Problem to solve -> According to the passage on the FY2012 Department of Transportation budget, on what date will the continuing resolution P.L. 112-36 expire?

Department of Transportation Budget FY2012

David Randall Peterman
Analyst in Transportation Policy

The President’s Department of Transportation (DOT) budget request for FY2012 totaled $123.9 billion. It was divided into two parts: a “base” request of $78.6 billion, and a one-time “up-front boost,” related to the President’s proposal for surface transportation reauthorization beginning in FY2012, of $50 billion.

The base request was $1.7 billion (2%) more than the FY2010 enacted DOT budget of $76.9 billion. The total request is $53 billion over the FY2010 enacted level. See Table 2 for detailed figures on the request and Congressional action.

One might ask how this increase was possible in light of the President’s stated intention to freeze overall federal discretionary spending in FY2012 (and after) at the FY2010 level. It is possible because most DOT funding is not discretionary funding; it comes from the Highway Trust Fund, and is therefore categorized as mandatory funding. Thus, virtually all of the proposed increase counted as an increase in mandatory rather than discretionary funding. Furthermore, the FY2012 DOT budget request proposed to shift funding for some accounts from the general fund to the highway trust fund (which would be renamed the “transportation trust tund”). This had the effect of reducing the total discretionary funding requested for DOT in FY2012 compared to the amount provided in FY2011, all else being equal.

The FY2012 budget request was complex because it did two different things at once: it requested funding for DOT programs for FY2012, and it restructured the major surface transportation program accounts and funding structure. The latter changes reflected elements of the Administration’s proposal for reauthorizing surface transportation programs for the next six years. The changes included adding intercity rail and new transit construction programs to the programs financed from the trust fund, and increasing the flow of revenues to the fund, although the source of the additional revenues was not specified.

Congress had not passed an FY2012 DOT appropriations bill by the time the 2012 fiscal year began. DOT funding is currently being provided by a continuing resolution (P.L. 112-36, the second one passed for FY2012), which will expire on November 19, 2011.

Data ->
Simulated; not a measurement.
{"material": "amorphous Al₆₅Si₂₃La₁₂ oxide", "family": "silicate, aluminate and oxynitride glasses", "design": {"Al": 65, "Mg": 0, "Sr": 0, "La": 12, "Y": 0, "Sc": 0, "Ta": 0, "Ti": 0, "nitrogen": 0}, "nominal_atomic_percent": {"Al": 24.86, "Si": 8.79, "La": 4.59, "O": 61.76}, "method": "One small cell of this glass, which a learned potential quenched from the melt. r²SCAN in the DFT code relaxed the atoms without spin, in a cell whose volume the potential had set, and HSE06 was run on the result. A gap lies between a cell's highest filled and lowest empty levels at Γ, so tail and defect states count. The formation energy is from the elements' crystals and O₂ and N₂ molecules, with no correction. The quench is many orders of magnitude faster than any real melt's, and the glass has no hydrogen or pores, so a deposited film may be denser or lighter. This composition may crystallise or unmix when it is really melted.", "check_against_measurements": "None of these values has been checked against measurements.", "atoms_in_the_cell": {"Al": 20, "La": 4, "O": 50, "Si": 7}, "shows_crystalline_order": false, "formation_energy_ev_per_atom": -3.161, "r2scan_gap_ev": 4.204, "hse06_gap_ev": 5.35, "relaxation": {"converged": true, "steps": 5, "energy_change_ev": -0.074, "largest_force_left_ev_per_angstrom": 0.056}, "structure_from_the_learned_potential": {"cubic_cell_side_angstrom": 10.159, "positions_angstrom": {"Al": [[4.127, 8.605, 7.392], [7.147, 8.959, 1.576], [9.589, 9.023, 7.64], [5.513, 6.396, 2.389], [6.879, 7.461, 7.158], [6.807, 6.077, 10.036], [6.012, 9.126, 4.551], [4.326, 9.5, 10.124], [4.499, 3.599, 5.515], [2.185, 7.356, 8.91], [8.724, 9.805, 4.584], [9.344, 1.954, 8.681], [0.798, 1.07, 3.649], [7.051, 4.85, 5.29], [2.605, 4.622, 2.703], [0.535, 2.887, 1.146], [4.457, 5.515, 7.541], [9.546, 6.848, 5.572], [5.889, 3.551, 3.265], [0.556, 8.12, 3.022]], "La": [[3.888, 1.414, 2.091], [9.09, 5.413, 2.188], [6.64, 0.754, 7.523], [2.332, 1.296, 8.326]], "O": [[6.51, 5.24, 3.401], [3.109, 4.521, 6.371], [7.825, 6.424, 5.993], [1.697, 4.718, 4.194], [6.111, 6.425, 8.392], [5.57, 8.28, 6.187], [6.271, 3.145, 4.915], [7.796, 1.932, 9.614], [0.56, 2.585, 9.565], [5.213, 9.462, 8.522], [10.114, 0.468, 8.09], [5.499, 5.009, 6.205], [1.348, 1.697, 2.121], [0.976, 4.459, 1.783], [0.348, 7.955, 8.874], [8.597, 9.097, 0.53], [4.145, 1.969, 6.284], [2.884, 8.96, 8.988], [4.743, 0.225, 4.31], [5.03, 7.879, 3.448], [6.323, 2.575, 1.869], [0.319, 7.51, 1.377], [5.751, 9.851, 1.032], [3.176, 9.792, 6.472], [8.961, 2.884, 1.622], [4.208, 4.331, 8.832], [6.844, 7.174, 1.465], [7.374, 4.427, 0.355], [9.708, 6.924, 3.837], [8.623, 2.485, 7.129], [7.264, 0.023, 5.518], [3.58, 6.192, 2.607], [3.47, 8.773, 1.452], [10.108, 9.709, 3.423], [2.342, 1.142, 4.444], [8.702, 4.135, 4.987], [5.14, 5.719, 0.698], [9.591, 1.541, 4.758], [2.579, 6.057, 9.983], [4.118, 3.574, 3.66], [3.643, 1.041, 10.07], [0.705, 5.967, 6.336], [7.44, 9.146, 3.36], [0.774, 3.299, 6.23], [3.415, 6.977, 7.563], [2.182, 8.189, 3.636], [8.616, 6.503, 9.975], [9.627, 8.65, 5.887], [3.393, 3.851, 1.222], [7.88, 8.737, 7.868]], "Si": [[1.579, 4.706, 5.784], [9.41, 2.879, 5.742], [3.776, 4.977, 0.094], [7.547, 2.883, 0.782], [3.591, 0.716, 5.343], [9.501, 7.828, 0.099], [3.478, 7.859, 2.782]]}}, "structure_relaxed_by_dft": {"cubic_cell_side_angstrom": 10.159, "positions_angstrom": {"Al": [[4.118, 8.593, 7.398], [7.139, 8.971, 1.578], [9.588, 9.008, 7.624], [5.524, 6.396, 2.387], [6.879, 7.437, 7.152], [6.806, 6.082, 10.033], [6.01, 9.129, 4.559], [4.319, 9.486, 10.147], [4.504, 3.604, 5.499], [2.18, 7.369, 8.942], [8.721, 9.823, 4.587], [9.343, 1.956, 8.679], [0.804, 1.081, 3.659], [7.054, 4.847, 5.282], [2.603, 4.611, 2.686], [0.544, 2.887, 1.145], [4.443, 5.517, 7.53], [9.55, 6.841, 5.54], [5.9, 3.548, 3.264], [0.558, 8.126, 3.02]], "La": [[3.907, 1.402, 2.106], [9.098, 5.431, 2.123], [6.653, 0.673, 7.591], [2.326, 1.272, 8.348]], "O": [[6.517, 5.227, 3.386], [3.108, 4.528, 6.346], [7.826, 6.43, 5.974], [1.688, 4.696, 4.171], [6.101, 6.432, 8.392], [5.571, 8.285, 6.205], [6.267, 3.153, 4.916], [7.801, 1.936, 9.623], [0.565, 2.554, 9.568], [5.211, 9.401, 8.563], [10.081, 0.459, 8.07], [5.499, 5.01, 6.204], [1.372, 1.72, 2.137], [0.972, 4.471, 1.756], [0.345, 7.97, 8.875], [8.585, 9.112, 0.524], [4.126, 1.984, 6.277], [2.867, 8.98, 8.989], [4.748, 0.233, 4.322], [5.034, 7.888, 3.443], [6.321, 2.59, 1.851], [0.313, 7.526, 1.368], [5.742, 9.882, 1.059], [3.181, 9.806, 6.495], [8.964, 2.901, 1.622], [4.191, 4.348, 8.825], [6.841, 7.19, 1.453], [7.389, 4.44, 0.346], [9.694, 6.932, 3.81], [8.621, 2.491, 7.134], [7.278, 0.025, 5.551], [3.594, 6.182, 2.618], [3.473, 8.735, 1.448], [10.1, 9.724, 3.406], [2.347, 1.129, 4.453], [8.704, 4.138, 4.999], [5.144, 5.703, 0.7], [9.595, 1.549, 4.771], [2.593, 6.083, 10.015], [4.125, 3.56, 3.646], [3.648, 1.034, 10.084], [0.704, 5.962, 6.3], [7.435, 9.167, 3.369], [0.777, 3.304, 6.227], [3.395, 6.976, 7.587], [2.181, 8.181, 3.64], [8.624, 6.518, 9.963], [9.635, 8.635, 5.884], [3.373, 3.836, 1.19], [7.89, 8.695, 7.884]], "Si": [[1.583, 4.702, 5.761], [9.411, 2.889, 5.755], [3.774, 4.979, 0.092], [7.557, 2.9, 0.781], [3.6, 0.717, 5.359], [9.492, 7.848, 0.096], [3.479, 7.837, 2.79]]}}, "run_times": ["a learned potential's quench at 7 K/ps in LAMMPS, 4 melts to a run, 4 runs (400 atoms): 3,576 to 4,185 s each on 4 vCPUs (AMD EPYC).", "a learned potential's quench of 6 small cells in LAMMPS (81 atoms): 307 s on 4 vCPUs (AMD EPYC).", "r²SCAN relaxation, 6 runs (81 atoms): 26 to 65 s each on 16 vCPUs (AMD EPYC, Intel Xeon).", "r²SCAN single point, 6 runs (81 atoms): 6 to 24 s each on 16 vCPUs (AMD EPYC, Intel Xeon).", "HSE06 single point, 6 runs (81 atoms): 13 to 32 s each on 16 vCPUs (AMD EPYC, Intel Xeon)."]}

Result below -> November 19, 2011